An asset management firm has lost an appeal against a compensation order from the Financial Ombudsman Service after claiming it did not provide personal recommendations.
The firm also claimed FOS’ decision was at odds with the finding of an FSA report.
Full Circle Asset management provides model portfolio discretionary investment services to clients.
Between October 2009 and May 2011, one its clients was Joanna King.
King was in her early 60s and retired, requiring an income of £1,200 per month. She invested £450,000 with Full Circle after completing an attitude to risk and loss document which recorded her as a medium risk investor.
King ended up losing £90,000 in her first 15 months with the firm.
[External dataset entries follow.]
Simulation summary

Formula & Symmetry & System & Theory & Remark & Result \\
\hline
NiPt(11-20) surface & P-6m2 & 9.5-Å-thick slab & vdW-DF-cx & - & WF 4.94 eV \\
Sc$_{3}$In$_{2}$N$_{5}$ & Immm & - & rev-vdW-DF2 & doubtful: it includes the strain energy of another functional's geometry & heat of formation -1.18 eV per atom \\
Co$_{2}$AgCu & Cm & - & SevenNet-0 (machine-learned potential) & doubtful: it relaxed to a cell whose proportions differ from the given one's by over 8% & Hill shear modulus 29.70 GPa; polycrystalline Young's modulus (Hill) 82.90 GPa; Poisson's ratio (Voigt–Reuss–Hill average) 0.396; longitudinal wave velocity of the polycrystalline aggregate 4.331 km s⁻¹; v$_{t}$ (polycrystal) 1.800 km s⁻¹; Debye temperature from elastic constants 257.2 K \\
Ir2PtNiSi4 & Pm & neutral Si vacancy (site 4 of 4), 32-atom cell & DFT-PBE & - & density of states N(E) averaged over approximately E$_{F}$ ± 0.4 eV 0.315 states/eV per atom \\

As at 31 March 2010, the FOS noted that 35 per cent of the portfolio was in short-term investments and 45 per cent of the holdings were high risk. Some 20 per cent of the investments were in UK and China.
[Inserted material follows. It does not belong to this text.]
Simulation summary

With r2SCAN + SOC + Boltzmann transport with a constant mean free path, we obtain for Zr5Sn3N (space group P63/mcm) (r2SCAN structure) (remark: the same calculation in r2SCAN missed its lab check) an ordinary Hall coefficient R0 at 295 K in a weak field parallel to a (negative for electron-like carriers) of 4.34 ×10⁻¹⁰ m³/C, a weak-field ordinary Hall constant at 295 K for a c-axis field (positive if hole-like) of 11.4 ×10⁻¹⁰ m³/C and an orientation-averaged normal Hall coefficient at 295 K (low field, negative for n-type conduction) of 6.70 ×10⁻¹⁰ m³/C.
Calculations on tetragonal (P42/nmc) HfO2 with Mg on 3.12% of the cation sites and compensating vacancies on 1.56% of the O sites (clamped to the polar phase's (111) plane at +1% biaxial strain, in its own lowest orientation, one quasi-random Hf31MgO63 cell) with r2SCAN+rVV10 (remark: not checked against measurements; the tetragonal cell is distorted, and is tetragonal only on average) yield a pseudocubic lattice parameter, shortest axis of 5.055 angstrom, an intermediate pseudo-cubic cell parameter of 5.082 angstrom and a longest pseudocubic axis of 5.178 angstrom.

The Ombudsman decided the proportion of risky investments was excessive, hedging was insufficient, the portfolio was not set up to produce the kind of income King had asked for, and that information given to her had been too technical for her to understand.
Full Circle had also failed to define the terms “average risk investor” and “medium risk investor”.
In an Ombudsman ruling, the FOS decided King was entitled to compensation up to the £100,000 limit for investments, and that the amount of redress should depend on the difference between performance with Full Circle and the FTSE WMA Stock Market Income Total Return Index.
It also recommended any balance above that should be paid by the firm.
The Ombudsman concluded: “If the inherent risks had been clear to her she would not have proceeded with the investment.”
Full Circle’s challenge
Full Circle argued King was a medium risk investor, and that no objection could be taken to individual parts of the portfolio when, overall, it was medium risk.
The FSA asked an external firm to conduct a skilled persons review into Full Circle in November 2011 over “concerns that its main model portfolio was likely to be unsuitable for a significant proportion of its retail customers with balanced or medium risk appetite”.
The review concluded Full Circle’s model portfolio “exhibited on balance, a medium risk profile as per industry convention,” and the FSA agreed with this.
Full Circle also said it did not make a personal recommendation to invest in a product, but provided a discretionary investment management service instead.
But the Ombudsman dismissed this argument. It said: “Certainly, based on the way it set out its recommendations to Mrs K she could reasonably expect that it provided for her a personal recommendation.”
The Ombudsman added the FSA’s conclusions regarding the risk of the portfolio after the skilled person review was only one of the factors he had to take into account, and that overall suitability was the main concern.
It said: “My aim is not to risk rate Full Circle’s model portfolio, but to consider the suitability of the portfolio for Mrs King’s individual circumstances”.
The Ombudsman noted that King’s age meant she could not replace lost capital and that the sums invested were a “considerable proportion” of the investable assets she had.
No judicial review
The High Court has now upheld the Ombudsman’s decision against a judicial review challenge from Full Circle.
In his judgment released on Friday, Mr Justice Nicol says Full Circle’s challenge that the FOS had not given sufficient weight to the regulator’s view of the portolios as medium risk did not stand up to scrutiny.
Nicol said: “Far from this ground of challenge having merit, I would pay tribute to the Ombudsman for dealing comprehensively with the evidence and arguments which had been addressed to him. He explains his reasons fully.”